George Katona

American psychologist (1901-1981)

George Katona (Nov. 6, 1901, June 18, 1981) was a Hungarian-born American psychologist, and Professor at the University of Michigan, who was one of the first to advocate a rapprochement between economics and psychologists. He is known as one of the founding fathers of old behavioral economics.

Quotes edit

  • Unlike pure theorists, we shall not assume at the outset that rational behavior exists or that rational behavior constitutes the topic of economic analysis. We shall study economic behavior as we find it. In describing and classifying different reactions, as well as the circumstances that elicit them, we shall raise the question whether and in what sense certain reactions may be called “rational.” After having answered that question and thus defined our terms, we shall study the fundamental problem: Under what conditions do more and under what conditions do less rational forms of behavior occur?
    • George Katona (1951). Psychological Analysis of Economic Behavior.
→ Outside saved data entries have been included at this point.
First-principles data

Fe3Cu2Co2 (space group #12) (on the lattice of Ru3Cu2Co2) was studied in PBEsol+SOC, where its electronic DOS in a window of about ±0.2 eV centered on the Fermi energy equals 1.010 states/eV per atom, its largest single-site spin moment (m_max) equals 2.594 μB and its maximum absolute local orbital moment equals 0.101 μB.

WIr2Co (space group #139) was studied in r2SCAN, where its V/N equals 13.8 Å³ per atom.

C16H10ZnN4O2 (space group #2) (-2.4% uniaxial strain along [100]) was studied in r²SCAN+D3(BJ) (remark: doubtful: the cell isn't fully relaxed), where its V/N equals 9.7 Å³ per atom.

MoPd2Ag (space group P4/mmm) (at 16 GPa) was studied in HSE06, where its theoretical band gap E_g equals 0.00 eV.

Within PBEsol, ordered Mg0.5Cd0.25Zn0.25S (space group #156) (+2.4% biaxial strain in the (0001) plane, other dimensions held) is found to have a hole eff. mass (directional harmonic avg.) of 0.614 m_0, an E_strain of 10.24 meV atom⁻¹ and a direction-averaged in-plane stress σ_ip (positive for tension) of 3.104 GPa.

VMoPt8 (space group #83) was studied in AM05 (remark: doubtful: it includes the strain energy of another functional's geometry), where its formation energy from the elements equals -0.32 eV per atom.

Within PET-OMAD-S (machine-learned potential), Zn2Bi2O7 (space group #12) is found to have a lowest zone-center optical phonon frequency (negative if imaginary) of -120.0 cm⁻¹.

ordered Mg0.25Hg0.75S (space group #160) (+1% uniaxial strain along [1-100]) was studied in PBEsol, where its theoretical band gap E_g equals 0.00 eV.

Fe3Te4 (space group C2/m) was studied in PBEsol (remark: not the ground state), where its crystal density equals 8.336 g/cm^3, its mean NN distance equals 2.536 Å, its cell length a equals 12.24 Å, its lattice constant b equals 3.936 Å, its cell parameter along the c axis equals 6.670 Å and its conventional unit-cell parameter β equals 122.8 °.

Within LDA, a sheet of HfZrTaS6 (+1.2% biaxial strain in its plane) is found to have a theoretical band gap E_g of 0.00 eV.

Within PET-OMat-S (machine-learned potential), γ-La (at 2 GPa) is found to have a C11 of -29.77 GPa, a C12 of 46.32 GPa and a C44 of 12.25 GPa. As measured, La (bcc, Im-3m) at ambient pressure has a C44 of 10 GPa (bcc phase, stabilised by temperature).

ordered MgSe0.125Te0.875 (space group #42) (+1.5% biaxial strain in the (100) plane) was studied in HSE06, where its theoretical lowest direct bandgap equals 2.964 eV, its hole eff. mass (directional harmonic avg.) equals 0.679 m_0, its E_strain equals 2.924 meV atom⁻¹ and its direction-averaged in-plane stress σ_ip (positive for tension) equals 0.969 GPa.

NaAl2S3I (space group #8) was studied in HSE06, where its crystal density equals 2.656 g/cm^3, its mean NN distance equals 2.362 Å, its cell length a equals 12.56 Å, its lattice constant b equals 3.749 Å, its cell parameter along the c axis equals 8.012 Å and its conventional unit-cell parameter β equals 95.99 °.

CoMoIrRh (space group Pmmm) was studied in r2SCAN, where its theoretical band gap E_g equals 0.00 eV.

ordered K2Na0.5Li0.5BP2 (space group #8) (at 2 GPa) was studied in LDA, where its electron effective mass equals 0.85 m_0.

LiCrO2 (space group #12) was studied in PBEsol, where its net magnetic moment μ equals 0.00 Bohr magnetons per atom.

McGraw-Hill, New York. p. 16; as cited in: Erik Angner and George Loewenstein. "Behavior economics," in: Philosophy of Economics, (2012), p. 657
  • Intervening variables are essential to psychological analysis because without them our description of economic behavior would remain incomplete, our understanding of behavior limited, and our predictions of future behavior incorrect.
    • George Katona (1951). Psychological Analysis of Economic Behavior. McGraw-Hill, New York. p. 31
  • Motives, attitudes, and expectations of consumers and businessmen play a significant role in determining spending, saving, and investing and that modern psychology provides conceptual as well as methodological tools for the investigation of economic behavior.
    • George Katona, Psychological economics. Elsevier, 1975.
  • During the past three decades numerous empirical studies of economic behavior have been carried out and their theoretical foundation has been clarified. There was a rapid development and articulation of data, theory, and methodology. A new discipline of behavioral economics was emerging [which] consists of the empirical investigations of the behavior of businessmen and consumers in one country in one time. Generalizations about economic behavior emerge gradually by comparing behavior observed under different circumstances.
    • George Katona, and James N. Morgan (1980). Essays on behavioral economics. Univ of Michigan Survey Research. p. 3

Quotes about George Katona edit

  • Assuming the division of behavioral economics into old and new, the paper begins to argue that old behavioral economics began with the works of two giants – George Katona and Herbert Simon during the 1950s and early 1960s. The contributors of Herbert Simon are well established, thanks to the popularity of bounded rationality and satisficing, and his being award Noble Prize in economics. However, economists are much less familiar with the contributions of George Katona that can be viewed as the father of behavioral economics... Katona was also misunderstood by various economists when he was attempting to create a psychologically based economics that rejected the mechanistic psychology of neoclassical economics and introducing the survey method to economic research that he had been using in his experimental psychology research previously. He also had influenced various economists during their debates in the 1950s without given the credit for.
Many historians of behavioral economics limit Katona's contributions to the start of behavioral economics only to his contributions to macroeconomics. However... Katona's behavioral economics included his contributions to macroeconomics (bringing realism to Keynesian consumption function and consumption behavior), micro-economics (business behavior, the rationality assumption, etc.), public finance and economic policy, and his introduction of the survey method... Katona attempted to bring realism to economic analysis – through psychological concepts – beginning with his early days of research in Germany which coincided with German hyper inflation- and continued whether working at New school for Social Research, Chicago University's Cowles Commission, the U.S. Department of Agriculture, or the University of Michigan's Survey Research Center.
  • Hamid Hosseini, . "George Katona: A founding father of old behavioral economics." The Journal of Socio-Economics 40.6 (2011): 977-984.